I am trying to convert the sql server tables to .csv format through below code in pyspark.
from pyspark import SparkContext
sc = SparkContext("local", "Simple App")
from pyspark.sql import SQLContext, Row
sqlContext = SQLContext(sc)
df = sqlContext.read.format("jdbc").option("url","jdbc:sqlserver://server:port").option("databaseName","database").option("driver","com.microsoft.sqlserver.jdbc.SQLServerDriver").option("dbtable","table").option("user","uid").option("password","pwd").load()
df.registerTempTable("test")
df.write.format("com.databricks.spark.csv").save("full_path")
so, if I want to convert multiple tables, I need to write multiple Data Frames.So, to avoid it, I wanted to take command line argument for the database name, and the table name from the users while iterating on the data frame through for loop.
Is it even possible? If yes, can somebody guide me on how to do it through spark-submit?

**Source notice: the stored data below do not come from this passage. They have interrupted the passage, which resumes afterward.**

#### Expansion to first order

Warming at a fixed cell builds up a thermal pressure, positive in compression, whose slope with temperature is Σ c·γᵢ/V over the modes, where c is a mode's heat capacity. Letting the cell yield turns that into α = S·Σ c·γ/V. At 300 K, Cv = 2.7682 k per atom and V = 25.312 Å³ per atom, so Cv/V = 1.5099 MPa/K.

| Direction | γ, weighted by heat capacity | Thermal pressure's slope (MPa/K) | α (10⁻⁶/K) |
| --- | --- | --- | --- |
| xx | 1.263 | 1.907 | 66.86 |
| yy | 1.128 | 1.703 | 35.63 |
| zz | 1.061 | 1.601 | 24.56 |
| yz | −0.112 | −0.169 | −19.54 |
| xz | −0.142 | −0.215 | −54.14 |
| xy | −0.003 | −0.004 | −18.73 |

The first three add up to a volume coefficient of 127.0×10⁻⁶/K, and the shears are engineering strains. The tensor's principal values are 5.8, 40.8, 80.5×10⁻⁶/K. Zero-point motion alone swells the static cell by 0.79% in volume. The heat capacity at constant pressure adds T·V·α·C·α, which is 0.1334 k per atom at 300 K.

| T (K) | γ = αBV/Cv | α along a (10⁻⁶/K) | along b | along c | α volume | Volume over the static one (%) | Cp (J/(K mol of atoms)) |
| --- | --- | --- | --- | --- | --- | --- | --- |
| 30 | 2.347 | 39.47 | 16.54 | 4.57 | 62.32 | 0.875 | 5.611 |
| 40 | 2.143 | 46.84 | 20.47 | 8.13 | 77.26 | 0.945 | 7.637 |
| 50 | 1.965 | 51.66 | 23.29 | 10.83 | 87.64 | 1.028 | 9.465 |
| 75 | 1.666 | 58.27 | 27.93 | 15.18 | 103.29 | 1.269 | 13.213 |
| 100 | 1.495 | 61.48 | 30.67 | 17.65 | 111.75 | 1.538 | 16.001 |
| 125 | 1.387 | 63.31 | 32.35 | 19.19 | 116.83 | 1.825 | 18.099 |
| 150 | 1.315 | 64.46 | 33.42 | 20.22 | 120.11 | 2.121 | 19.691 |
| 200 | 1.231 | 65.77 | 34.63 | 21.46 | 123.89 | 2.732 | 21.858 |
| 250 | 1.186 | 66.45 | 35.24 | 22.13 | 125.88 | 3.357 | 23.212 |
| 300 | 1.160 | 66.85 | 35.59 | 22.53 | 127.04 | 3.990 | 24.125 |
| 350 | 1.143 | 67.10 | 35.81 | 22.79 | 127.78 | 4.627 | 24.789 |
| 400 | 1.132 | 67.27 | 35.95 | 22.96 | 128.27 | 5.267 | 25.304 |

Under 30 K the mesh is too coarse for the few modes that count. By 450 K the strain from warming has passed 1.7% in the mean or 3% in one direction, and a theory of first order gives no value.

The coefficients of thermal expansion of S3, along the conventional cell's axes to first order (left) and of its volume (right). The first-order curves end before the strain from warming passes 1.7% in the mean or 3% in one direction. The quasi-harmonic curve ends where its least free energy leaves the volumes in the fit, or at 1,000 K.

#### The quasi-harmonic approximation over volume

At each of these volumes the cell's shape and the atoms were relaxed in the static potential, and the phonons were calculated again. Energies are in meV per atom, the static one being measured from the static minimum.

| Change (%) | Volume (Å³/atom) | Static energy | Static pressure (GPa) | Lowest mode (THz) | Mean (THz) | Phonons' free energy at 0 K | 300 K | 600 K | 900 K | In the fit |
| --- | --- | --- | --- | --- | --- | --- | --- | --- | --- | --- |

Just do this change to spark-submit command and your code:
test.py
import sys
from pyspark import SparkContext
sc = SparkContext("local", "Simple App")
from pyspark.sql import SQLContext, Row
sqlContext = SQLContext(sc)
db_name = sys.argv[1]
table_name = sys.argv[2]
file_name = sys.argv[3]
df = sqlContext.read.format("jdbc").option("url","jdbc:sqlserver://server:port").option("databaseName",db_name).option("driver","com.microsoft.sqlserver.jdbc.SQLServerDriver").option("dbtable",table_name).option("user","uid").option("password","pwd").load()
df.registerTempTable("test")
df.write.format("com.databricks.spark.csv").save(file_name)
Spark-submit command:
spart-submit test.py <db_name> <table_name> <file_name>